Microsoft Corp. showed off the preliminary work it has done on the second beta version of its popular Internet Explorer, version 7, at the Hack in the Box Security Conference in Kuala Lumpur, Malaysia, and came away with some good feedback, managers at the company said Thursday.
“It’s the first time we’ve ever come out ahead of a product release to present and get feedback,” said Tony Chor, group program manager at Microsoft’s Internet Explorer team, referring to the company’s presentation to a hacker-specific group.
Chor, and colleague Andrew Cushman, director of Microsoft’s security engineering and communication group, spoke highly of the feedback they heard at the presentation, and preferred the term “security research community” for attendees, instead of “hacker.”
“Hacker has a negative connotation, like a criminal,” said Cushman. People such as attendees of the Hack in the Box conference approach security from a very different, very valuable perspective, he added.
“This community is a good source of information and we haven’t availed ourselves of that source,” said Cushman.
Chor went a step further, saying Microsoft has maintained an “adversarial” relationship with the hacking community in the past, but “that wasn’t working. It just made them mad and we didn’t benefit from their passion and expertise.”
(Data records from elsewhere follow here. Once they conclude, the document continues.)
We ran ωB97M-V//ωB97X-D3(BJ) on gaseous WF2Cl (name: chlorodifluorotungsten) (remark: a ground state's spin is unsure) and found that its E(cation//cation) − E(cation//neutral) is -0.53 eV.
When gaseous SnCl4(SMe2) (name: tetrachloro(dimethyl sulfide)tin) is calculated with ωB97M-V//ωB97X-D3(BJ), the adiabatic minus vertical energy of the cation (relaxed cation is a loose complex of fragments) is -1.31 eV and the ΔE for anion relaxation from the neutral equilibrium structure is -1.18 eV.
We ran ωB97M-V//ωB97X-D3(BJ) on gaseous SnF (name: tin monofluoride) and found that its E(cation//cation) − E(cation//neutral) is -0.06 eV and its ΔE for anion relaxation from the neutral equilibrium structure is -0.07 eV.
When gaseous B(vinyl)2 (name: divinylboron) is calculated with ωB97M-V//ωB97X-D3(BJ), the E(cation//cation) − E(cation//neutral) is -0.19 eV and the ΔE for anion relaxation from the neutral equilibrium structure is -0.35 eV.
When gaseous Rh(EtCp)2 (name: bis(ethylcyclopentadienyl)rhodium) is calculated with ωB97M-V//ωB97X-D3(BJ), the E(cation//cation) − E(cation//neutral) is -0.36 eV.
We ran ωB97M-V//ωB97X-D3(BJ) on gaseous CoF3 (name: cobalt trifluoride) (remark: a ground state's spin is unsure) and found that its E(cation//cation) − E(cation//neutral) is -0.10 eV.
We ran ωB97M-V//ωB97X-D3(BJ) on gaseous NbF (name: niobium monofluoride) and found that its E(cation//cation) − E(cation//neutral) is -0.05 eV.
We ran ωB97M-V//ωB97X-D3(BJ) on gaseous PdOF (name: fluorooxopalladium) and found that its E(cation//cation) − E(cation//neutral) is -0.11 eV and its ΔE for anion relaxation from the neutral equilibrium structure is -0.07 eV.
When gaseous InEt3 (name: triethylindium) is calculated with ωB97M-V//ωB97X-D3(BJ), the E(cation//cation) − E(cation//neutral) is -0.99 eV.
When gaseous CFClI (name: chlorofluoroiodomethyl radical) is calculated with ωB97M-V//ωB97X-D3(BJ), the E(cation//cation) − E(cation//neutral) is -0.80 eV and the ΔE for anion relaxation from the neutral equilibrium structure is -1.33 eV.
We ran ωB97M-V//ωB97X-D3(BJ) on gaseous CClBrI2 (name: bromochlorodiiodomethane) and found that its change in cation energy upon geometry optimization from the neutral structure (cation rearranges) is -0.32 eV and its ΔE for anion relaxation from the neutral equilibrium structure is -0.74 eV.
When gaseous IrF2(NH2) (name: amidodifluoroiridium) is calculated with ωB97M-V//ωB97X-D3(BJ), the E(cation//cation) − E(cation//neutral) is -0.28 eV and the ΔE for anion relaxation from the neutral equilibrium structure is -1.17 eV.
When gaseous InH2(NHtBu) (name: (tert-butylamido)dihydridoindium) is calculated with ωB97M-V//ωB97X-D3(BJ), the E(cation//cation) − E(cation//neutral) is -0.53 eV.
When gaseous Mo(PF3)3 (name: tris(trifluorophosphine)molybdenum) is calculated with ωB97M-V//ωB97X-D3(BJ), the E(cation//cation) − E(cation//neutral) is -0.78 eV and the ΔE for anion relaxation from the neutral equilibrium structure is -0.21 eV.
When gaseous Ti(NH2)3(NMe2) (name: triamido(dimethylamido)titanium) is calculated with ωB97M-V//ωB97X-D3(BJ), the E(cation//cation) − E(cation//neutral) is -0.96 eV.
We ran ωB97M-V//ωB97X-D3(BJ) on gaseous Mo(CO)3 (name: tricarbonylmolybdenum) and found that its E(cation//cation) − E(cation//neutral) is -0.34 eV and its ΔE for anion relaxation from the neutral equilibrium structure is -0.03 eV.
When gaseous ZnCl(Me-amd) (name: chloro(N,N'-dimethylacetamidinato)zinc) is calculated with ωB97M-V//ωB97X-D3(BJ), the E(cation//cation) − E(cation//neutral) is -0.17 eV.
When gaseous Ga(MeCp)Me2 (name: dimethyl(methylcyclopentadienyl)gallium) is calculated with ωB97M-V//ωB97X-D3(BJ), the E(cation//cation) − E(cation//neutral) is -0.60 eV.
When gaseous GeMe3(SiH3) (name: trimethyl(silyl)germane) is calculated with ωB97M-V//ωB97X-D3(BJ), the E(cation//cation) − E(cation//neutral) is -0.87 eV.
We ran ωB97M-V//ωB97X-D3(BJ) on gaseous Cr(PF3)3 (name: tris(trifluorophosphine)chromium) (remark: a ground state's spin is unsure) and found that its E(cation//cation) − E(cation//neutral) is -1.21 eV and its ΔE for anion relaxation from the neutral equilibrium structure is -0.35 eV.
We ran ωB97M-V//ωB97X-D3(BJ) on gaseous BMe2(CH2tBu) (name: dimethyl(neopentyl)borane) and found that its E(cation//cation) − E(cation//neutral) is -0.89 eV.
We ran ωB97M-V//ωB97X-D3(BJ) on gaseous PH(SiH3) (name: hydrido(silyl)phosphorus) and found that its change in cation energy upon geometry optimization from the neutral structure (cation rearranges) is -1.66 eV and its ΔE for anion relaxation from the neutral equilibrium structure is -0.15 eV.
We ran ωB97M-V//ωB97X-D3(BJ) on gaseous GeHBr3 (name: tribromogermane) and found that its E(cation//cation) − E(cation//neutral) is -0.66 eV and its ΔE for anion relaxation from the neutral equilibrium structure is -1.22 eV.
We ran ωB97M-V//ωB97X-D3(BJ) on gaseous SOCl2 (name: thionyl chloride) and found that its E(cation//cation) − E(cation//neutral) is -0.38 eV and its ΔE for anion relaxation from the neutral equilibrium structure is -1.93 eV.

But the Redmond, Washington company is putting that past behind it, and its goal is to engage the “security research community” more in the future, presenting at more hacker conventions and giving them a chance to critique some of Microsoft’s work ahead of releases.
Chor and Cushman also handed out their business cards liberally, and hope to get more e-mail responses from people, as well as notes on their blog, they said.
“People had a lot of good suggestions, and asked a lot of good questions,” said Chor.
Some hackers at the show gave Microsoft high marks for showing off some new security features on the Web browser and seeking their views, adding they would have liked to hear more technical detail on new features in IE7 Beta 2. But their impression was the presenters appeared almost apologetic, and the hackers don’t plan to switch to any Microsoft products near term, at the expense of, say, Mozilla Corp.’s Firefox browser.
Chor said he planned to increase the amount of technical detail in future presentations. The Beta 2 version of IE7, currently under construction at Microsoft, will likely be ready by the end of the year, said Chor.
One new feature on the Web browser is it runs in higher security “Protected Mode” by default, set at a lower user privilege. In protected mode, all downloads and other packages are automatically dropped in the “temporary Internet files” folder, so malware can’t be deposited on the hard disk. In the temporary folder, IE and Windows treat the files as dangerous and they’re given no privileges to move about.
With add-ons like a Google Inc. toolbar or ActiveX, IE7 Beta 2 will offer more permission prompts, since downloads such as ActiveX opt-ins can be an avenue for attack, Chor said.
Microsoft will license its “Protected Mode” innovation to other developers for free to help spread its use, and increase security, said Chor.
For businesses, Microsoft added a “Compatibility Mode” that works when a person is using the company’s intranet and allows them to drop files wherever they want to on their PCs.